* _ASSIGNMENT_: Starting at the line containing "Zr4N2AsSb, No. 187, -, PBEsol, -, frequency" and ending at the line containing "C11b HfPd2, -, -, N12, -, calculated", print every line of the material below exactly, both ends included, and stop there.

****************************************

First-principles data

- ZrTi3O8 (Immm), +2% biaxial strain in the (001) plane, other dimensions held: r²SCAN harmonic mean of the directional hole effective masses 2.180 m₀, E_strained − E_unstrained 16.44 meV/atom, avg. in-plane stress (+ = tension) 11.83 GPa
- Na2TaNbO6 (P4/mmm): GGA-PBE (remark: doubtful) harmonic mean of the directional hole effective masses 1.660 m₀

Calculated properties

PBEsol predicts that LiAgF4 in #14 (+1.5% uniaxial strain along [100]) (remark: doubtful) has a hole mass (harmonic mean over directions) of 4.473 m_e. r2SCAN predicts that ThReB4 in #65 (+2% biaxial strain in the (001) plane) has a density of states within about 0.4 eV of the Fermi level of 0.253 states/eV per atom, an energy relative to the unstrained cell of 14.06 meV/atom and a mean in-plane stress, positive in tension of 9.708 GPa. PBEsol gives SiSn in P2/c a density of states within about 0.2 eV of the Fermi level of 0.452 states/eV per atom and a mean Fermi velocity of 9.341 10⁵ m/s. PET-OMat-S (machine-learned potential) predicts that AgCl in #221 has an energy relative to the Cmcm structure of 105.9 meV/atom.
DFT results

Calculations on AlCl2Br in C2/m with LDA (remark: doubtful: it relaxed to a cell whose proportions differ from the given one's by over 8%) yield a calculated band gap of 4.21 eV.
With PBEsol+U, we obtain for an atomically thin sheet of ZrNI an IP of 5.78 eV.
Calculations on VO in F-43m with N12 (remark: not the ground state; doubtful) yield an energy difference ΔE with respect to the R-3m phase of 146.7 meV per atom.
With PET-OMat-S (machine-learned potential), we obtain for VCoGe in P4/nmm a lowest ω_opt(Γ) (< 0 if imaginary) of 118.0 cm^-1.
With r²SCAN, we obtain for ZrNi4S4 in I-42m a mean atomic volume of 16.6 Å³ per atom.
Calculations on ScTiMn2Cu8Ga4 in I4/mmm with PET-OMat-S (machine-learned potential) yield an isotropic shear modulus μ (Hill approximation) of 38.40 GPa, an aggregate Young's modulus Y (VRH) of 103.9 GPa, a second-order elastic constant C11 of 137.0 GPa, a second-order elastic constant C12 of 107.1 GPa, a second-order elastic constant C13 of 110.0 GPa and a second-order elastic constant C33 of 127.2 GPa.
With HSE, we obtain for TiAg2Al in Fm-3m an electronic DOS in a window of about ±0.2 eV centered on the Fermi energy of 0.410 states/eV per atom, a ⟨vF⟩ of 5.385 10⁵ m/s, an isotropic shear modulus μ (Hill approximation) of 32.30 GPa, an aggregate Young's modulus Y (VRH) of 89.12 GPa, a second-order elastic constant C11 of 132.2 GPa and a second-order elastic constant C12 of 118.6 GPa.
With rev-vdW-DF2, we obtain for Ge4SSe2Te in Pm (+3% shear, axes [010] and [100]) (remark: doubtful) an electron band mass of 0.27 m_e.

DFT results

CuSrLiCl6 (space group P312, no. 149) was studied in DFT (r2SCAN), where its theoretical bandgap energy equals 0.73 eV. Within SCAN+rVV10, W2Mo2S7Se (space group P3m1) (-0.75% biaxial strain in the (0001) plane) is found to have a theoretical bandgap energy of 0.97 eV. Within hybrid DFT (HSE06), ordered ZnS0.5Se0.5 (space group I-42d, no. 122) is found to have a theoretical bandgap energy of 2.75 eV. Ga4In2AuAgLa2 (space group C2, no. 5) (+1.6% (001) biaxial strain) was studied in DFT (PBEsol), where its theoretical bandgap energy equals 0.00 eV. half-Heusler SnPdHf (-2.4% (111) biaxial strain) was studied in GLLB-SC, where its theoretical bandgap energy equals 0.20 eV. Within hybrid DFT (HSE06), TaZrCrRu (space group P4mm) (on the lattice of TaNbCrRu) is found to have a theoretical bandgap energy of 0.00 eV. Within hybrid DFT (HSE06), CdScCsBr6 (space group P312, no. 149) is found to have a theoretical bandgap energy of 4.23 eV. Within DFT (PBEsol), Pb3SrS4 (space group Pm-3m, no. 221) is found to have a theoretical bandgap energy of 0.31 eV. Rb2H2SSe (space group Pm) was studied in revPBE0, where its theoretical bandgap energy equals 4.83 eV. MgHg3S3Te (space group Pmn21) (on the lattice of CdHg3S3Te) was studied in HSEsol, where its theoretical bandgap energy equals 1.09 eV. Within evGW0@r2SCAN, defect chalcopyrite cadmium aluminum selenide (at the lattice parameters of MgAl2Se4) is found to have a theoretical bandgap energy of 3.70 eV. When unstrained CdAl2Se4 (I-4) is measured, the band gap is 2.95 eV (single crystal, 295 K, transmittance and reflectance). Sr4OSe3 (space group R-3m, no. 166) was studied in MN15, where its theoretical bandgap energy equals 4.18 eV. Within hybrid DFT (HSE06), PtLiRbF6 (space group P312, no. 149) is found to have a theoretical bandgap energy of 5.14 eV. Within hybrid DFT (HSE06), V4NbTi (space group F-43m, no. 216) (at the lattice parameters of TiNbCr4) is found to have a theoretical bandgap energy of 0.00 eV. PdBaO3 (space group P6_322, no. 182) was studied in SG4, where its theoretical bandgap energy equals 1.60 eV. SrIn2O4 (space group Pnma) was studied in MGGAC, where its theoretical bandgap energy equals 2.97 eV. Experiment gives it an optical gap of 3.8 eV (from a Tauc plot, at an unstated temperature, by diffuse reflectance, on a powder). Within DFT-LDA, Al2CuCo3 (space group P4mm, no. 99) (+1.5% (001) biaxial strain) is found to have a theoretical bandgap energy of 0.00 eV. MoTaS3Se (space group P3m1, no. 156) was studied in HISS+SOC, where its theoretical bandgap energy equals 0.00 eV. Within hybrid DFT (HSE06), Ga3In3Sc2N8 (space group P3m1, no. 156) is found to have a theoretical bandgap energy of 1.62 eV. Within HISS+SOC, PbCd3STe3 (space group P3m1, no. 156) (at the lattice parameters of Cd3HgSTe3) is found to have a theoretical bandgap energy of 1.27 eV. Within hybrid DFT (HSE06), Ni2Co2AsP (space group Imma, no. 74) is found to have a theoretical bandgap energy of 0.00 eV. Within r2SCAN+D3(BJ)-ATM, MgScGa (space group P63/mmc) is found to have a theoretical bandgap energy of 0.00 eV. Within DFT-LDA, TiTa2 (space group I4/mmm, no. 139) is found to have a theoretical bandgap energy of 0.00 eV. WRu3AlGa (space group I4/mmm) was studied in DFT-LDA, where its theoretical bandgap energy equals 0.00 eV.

****************************************

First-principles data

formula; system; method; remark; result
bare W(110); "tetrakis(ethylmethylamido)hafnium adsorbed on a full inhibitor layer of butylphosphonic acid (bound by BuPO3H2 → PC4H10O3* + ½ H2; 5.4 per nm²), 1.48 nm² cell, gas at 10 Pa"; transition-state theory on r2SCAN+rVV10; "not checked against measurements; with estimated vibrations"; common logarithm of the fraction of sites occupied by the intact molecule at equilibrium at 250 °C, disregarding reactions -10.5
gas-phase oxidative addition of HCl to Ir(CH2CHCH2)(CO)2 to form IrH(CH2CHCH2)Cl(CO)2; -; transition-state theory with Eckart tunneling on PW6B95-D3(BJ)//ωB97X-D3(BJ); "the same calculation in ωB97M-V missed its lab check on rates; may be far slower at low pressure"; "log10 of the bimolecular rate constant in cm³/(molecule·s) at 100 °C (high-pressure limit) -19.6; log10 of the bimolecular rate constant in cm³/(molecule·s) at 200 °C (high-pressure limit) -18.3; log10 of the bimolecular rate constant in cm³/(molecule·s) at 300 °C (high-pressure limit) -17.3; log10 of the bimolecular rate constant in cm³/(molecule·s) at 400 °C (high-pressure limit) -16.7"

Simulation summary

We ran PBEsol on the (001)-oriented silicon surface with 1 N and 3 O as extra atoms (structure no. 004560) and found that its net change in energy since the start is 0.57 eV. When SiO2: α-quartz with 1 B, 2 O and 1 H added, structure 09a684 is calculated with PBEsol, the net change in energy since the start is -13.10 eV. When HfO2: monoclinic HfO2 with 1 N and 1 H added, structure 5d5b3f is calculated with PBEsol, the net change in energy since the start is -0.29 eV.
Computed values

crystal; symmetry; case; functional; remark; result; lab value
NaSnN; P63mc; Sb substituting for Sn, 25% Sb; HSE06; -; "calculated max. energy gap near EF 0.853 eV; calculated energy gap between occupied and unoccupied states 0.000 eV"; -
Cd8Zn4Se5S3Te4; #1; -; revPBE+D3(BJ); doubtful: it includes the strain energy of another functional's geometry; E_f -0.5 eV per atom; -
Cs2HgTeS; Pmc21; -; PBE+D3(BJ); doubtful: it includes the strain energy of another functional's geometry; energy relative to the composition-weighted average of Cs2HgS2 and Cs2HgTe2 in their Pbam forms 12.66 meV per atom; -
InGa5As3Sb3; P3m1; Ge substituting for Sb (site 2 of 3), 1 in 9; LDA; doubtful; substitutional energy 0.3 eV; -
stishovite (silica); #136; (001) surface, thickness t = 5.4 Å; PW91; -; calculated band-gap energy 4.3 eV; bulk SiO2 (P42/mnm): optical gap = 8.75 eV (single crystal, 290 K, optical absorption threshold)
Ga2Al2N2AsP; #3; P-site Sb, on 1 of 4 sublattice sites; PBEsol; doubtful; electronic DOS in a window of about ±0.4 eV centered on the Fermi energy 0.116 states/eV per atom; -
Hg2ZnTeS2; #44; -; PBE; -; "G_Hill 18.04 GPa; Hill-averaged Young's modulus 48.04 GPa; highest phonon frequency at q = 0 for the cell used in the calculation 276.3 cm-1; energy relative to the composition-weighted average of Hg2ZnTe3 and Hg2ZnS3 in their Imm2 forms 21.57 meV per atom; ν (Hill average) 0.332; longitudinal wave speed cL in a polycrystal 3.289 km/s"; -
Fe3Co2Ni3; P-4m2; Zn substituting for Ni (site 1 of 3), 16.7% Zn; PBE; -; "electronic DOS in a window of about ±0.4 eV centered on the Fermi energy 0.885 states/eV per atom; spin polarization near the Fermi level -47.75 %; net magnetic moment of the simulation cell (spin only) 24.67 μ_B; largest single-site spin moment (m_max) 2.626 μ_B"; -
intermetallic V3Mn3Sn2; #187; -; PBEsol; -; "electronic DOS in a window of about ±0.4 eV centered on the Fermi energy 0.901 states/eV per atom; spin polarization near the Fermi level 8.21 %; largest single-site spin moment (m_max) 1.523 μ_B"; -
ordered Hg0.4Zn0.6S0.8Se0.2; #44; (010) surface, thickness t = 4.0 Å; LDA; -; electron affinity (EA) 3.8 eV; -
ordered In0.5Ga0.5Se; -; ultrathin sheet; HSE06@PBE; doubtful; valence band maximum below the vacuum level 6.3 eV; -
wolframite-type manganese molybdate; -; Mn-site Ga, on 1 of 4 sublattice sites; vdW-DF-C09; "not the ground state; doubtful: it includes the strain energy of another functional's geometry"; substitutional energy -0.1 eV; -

****************************************

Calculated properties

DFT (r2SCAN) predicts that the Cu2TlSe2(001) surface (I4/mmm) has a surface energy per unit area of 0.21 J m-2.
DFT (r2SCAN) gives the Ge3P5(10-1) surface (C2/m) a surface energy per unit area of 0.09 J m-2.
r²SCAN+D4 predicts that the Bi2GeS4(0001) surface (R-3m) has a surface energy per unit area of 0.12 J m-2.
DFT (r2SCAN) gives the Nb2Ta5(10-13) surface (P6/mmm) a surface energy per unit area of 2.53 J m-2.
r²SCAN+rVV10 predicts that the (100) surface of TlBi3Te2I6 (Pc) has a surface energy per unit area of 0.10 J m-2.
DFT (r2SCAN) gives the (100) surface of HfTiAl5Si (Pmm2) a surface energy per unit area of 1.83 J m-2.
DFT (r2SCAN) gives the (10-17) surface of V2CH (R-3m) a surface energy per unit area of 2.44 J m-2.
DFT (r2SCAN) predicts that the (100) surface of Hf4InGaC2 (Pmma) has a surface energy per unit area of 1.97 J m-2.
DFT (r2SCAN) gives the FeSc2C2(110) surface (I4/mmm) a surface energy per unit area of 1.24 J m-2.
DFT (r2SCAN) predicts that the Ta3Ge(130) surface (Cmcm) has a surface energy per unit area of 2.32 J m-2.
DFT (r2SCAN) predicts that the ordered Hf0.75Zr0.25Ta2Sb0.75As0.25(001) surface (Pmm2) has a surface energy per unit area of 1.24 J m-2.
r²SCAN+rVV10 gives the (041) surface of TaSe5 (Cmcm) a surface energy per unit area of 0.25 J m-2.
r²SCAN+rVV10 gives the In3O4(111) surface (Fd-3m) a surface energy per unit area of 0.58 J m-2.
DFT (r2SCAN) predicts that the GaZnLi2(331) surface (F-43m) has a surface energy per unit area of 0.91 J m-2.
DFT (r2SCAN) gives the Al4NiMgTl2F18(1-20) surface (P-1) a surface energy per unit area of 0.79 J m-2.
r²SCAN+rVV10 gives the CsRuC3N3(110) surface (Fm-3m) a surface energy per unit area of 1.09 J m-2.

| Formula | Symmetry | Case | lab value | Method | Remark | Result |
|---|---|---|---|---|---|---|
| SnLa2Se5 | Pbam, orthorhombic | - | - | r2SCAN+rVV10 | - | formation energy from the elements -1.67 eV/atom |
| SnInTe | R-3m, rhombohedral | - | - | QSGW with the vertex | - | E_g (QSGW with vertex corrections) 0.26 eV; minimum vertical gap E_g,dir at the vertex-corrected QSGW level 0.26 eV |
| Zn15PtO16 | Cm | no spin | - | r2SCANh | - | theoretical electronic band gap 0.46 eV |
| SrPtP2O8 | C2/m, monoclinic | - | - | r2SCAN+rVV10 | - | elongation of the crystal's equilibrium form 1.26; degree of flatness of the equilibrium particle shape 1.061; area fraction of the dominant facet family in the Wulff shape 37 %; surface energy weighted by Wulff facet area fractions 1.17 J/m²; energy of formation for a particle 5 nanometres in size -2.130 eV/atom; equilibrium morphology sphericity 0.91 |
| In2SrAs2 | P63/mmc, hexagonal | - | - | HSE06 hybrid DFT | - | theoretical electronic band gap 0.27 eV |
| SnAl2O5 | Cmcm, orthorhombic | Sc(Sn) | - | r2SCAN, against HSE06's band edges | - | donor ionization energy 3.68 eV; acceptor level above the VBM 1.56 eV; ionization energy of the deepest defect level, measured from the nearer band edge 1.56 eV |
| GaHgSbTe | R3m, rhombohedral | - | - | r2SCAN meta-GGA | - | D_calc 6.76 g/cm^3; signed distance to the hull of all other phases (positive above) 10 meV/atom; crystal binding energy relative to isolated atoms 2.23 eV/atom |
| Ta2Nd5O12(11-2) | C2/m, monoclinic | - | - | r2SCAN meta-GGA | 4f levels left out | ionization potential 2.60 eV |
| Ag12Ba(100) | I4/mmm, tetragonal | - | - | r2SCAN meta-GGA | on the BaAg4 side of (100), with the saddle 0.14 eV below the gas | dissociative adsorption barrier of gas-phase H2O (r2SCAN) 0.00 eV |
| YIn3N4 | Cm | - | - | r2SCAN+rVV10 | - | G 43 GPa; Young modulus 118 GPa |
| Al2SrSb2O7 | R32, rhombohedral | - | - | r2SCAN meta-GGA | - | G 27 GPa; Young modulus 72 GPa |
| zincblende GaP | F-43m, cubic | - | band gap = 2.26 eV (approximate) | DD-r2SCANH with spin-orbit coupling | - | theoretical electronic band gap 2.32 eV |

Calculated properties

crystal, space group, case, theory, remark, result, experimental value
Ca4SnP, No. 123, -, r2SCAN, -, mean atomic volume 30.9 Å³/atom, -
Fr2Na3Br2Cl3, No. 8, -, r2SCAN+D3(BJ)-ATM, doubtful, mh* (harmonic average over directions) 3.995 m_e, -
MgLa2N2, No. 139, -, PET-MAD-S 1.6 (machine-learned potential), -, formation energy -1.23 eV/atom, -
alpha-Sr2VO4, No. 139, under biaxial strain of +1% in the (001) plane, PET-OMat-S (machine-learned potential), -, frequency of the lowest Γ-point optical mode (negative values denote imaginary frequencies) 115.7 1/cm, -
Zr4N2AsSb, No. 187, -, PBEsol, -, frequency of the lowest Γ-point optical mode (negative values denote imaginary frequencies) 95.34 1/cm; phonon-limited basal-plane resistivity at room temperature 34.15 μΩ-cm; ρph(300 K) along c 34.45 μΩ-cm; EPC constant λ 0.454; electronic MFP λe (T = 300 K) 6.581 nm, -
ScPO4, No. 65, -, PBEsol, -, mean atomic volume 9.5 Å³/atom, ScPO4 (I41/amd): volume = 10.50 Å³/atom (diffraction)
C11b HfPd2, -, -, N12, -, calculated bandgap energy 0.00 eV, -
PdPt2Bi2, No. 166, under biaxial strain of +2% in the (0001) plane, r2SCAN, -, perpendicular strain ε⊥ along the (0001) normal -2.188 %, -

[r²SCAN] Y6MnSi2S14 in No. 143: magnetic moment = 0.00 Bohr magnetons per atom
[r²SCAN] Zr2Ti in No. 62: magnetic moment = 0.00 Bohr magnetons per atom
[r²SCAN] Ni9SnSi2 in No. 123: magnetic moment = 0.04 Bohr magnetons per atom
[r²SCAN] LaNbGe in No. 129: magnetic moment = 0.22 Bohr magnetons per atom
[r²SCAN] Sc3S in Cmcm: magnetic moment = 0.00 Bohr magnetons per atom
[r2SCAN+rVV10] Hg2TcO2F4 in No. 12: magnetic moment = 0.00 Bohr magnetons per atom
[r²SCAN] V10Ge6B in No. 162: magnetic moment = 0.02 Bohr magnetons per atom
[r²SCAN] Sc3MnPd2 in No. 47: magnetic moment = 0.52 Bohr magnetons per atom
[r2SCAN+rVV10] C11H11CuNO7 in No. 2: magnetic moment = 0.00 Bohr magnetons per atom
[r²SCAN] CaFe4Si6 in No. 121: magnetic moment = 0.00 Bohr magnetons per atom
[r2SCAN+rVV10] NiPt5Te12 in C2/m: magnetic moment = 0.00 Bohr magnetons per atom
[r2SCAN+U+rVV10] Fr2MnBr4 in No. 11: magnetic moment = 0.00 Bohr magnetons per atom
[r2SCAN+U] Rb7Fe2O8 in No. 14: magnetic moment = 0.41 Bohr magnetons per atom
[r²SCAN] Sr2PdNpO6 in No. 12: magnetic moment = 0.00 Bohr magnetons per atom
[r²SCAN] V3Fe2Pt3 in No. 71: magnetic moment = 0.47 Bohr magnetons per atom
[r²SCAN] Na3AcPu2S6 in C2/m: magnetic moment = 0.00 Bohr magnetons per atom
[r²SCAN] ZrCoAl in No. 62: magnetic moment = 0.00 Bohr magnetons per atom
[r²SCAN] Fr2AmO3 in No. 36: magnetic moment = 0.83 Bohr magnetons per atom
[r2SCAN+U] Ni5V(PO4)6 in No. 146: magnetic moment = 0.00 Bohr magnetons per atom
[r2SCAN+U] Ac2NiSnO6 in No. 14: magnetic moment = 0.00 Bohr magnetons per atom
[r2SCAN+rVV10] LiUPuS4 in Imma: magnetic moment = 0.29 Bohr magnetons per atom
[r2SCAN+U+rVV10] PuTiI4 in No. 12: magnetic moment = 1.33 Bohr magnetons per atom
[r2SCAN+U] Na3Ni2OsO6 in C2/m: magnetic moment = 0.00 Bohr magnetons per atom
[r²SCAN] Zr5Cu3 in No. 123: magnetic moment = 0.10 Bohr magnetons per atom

****************************************

* _RESPONSE_:
Zr4N2AsSb, No. 187, -, PBEsol, -, frequency of the lowest Γ-point optical mode (negative values denote imaginary frequencies) 95.34 1/cm; phonon-limited basal-plane resistivity at room temperature 34.15 μΩ-cm; ρph(300 K) along c 34.45 μΩ-cm; EPC constant λ 0.454; electronic MFP λe (T = 300 K) 6.581 nm, -
ScPO4, No. 65, -, PBEsol, -, mean atomic volume 9.5 Å³/atom, ScPO4 (I41/amd): volume = 10.50 Å³/atom (diffraction)
C11b HfPd2, -, -, N12, -, calculated bandgap energy 0.00 eV, -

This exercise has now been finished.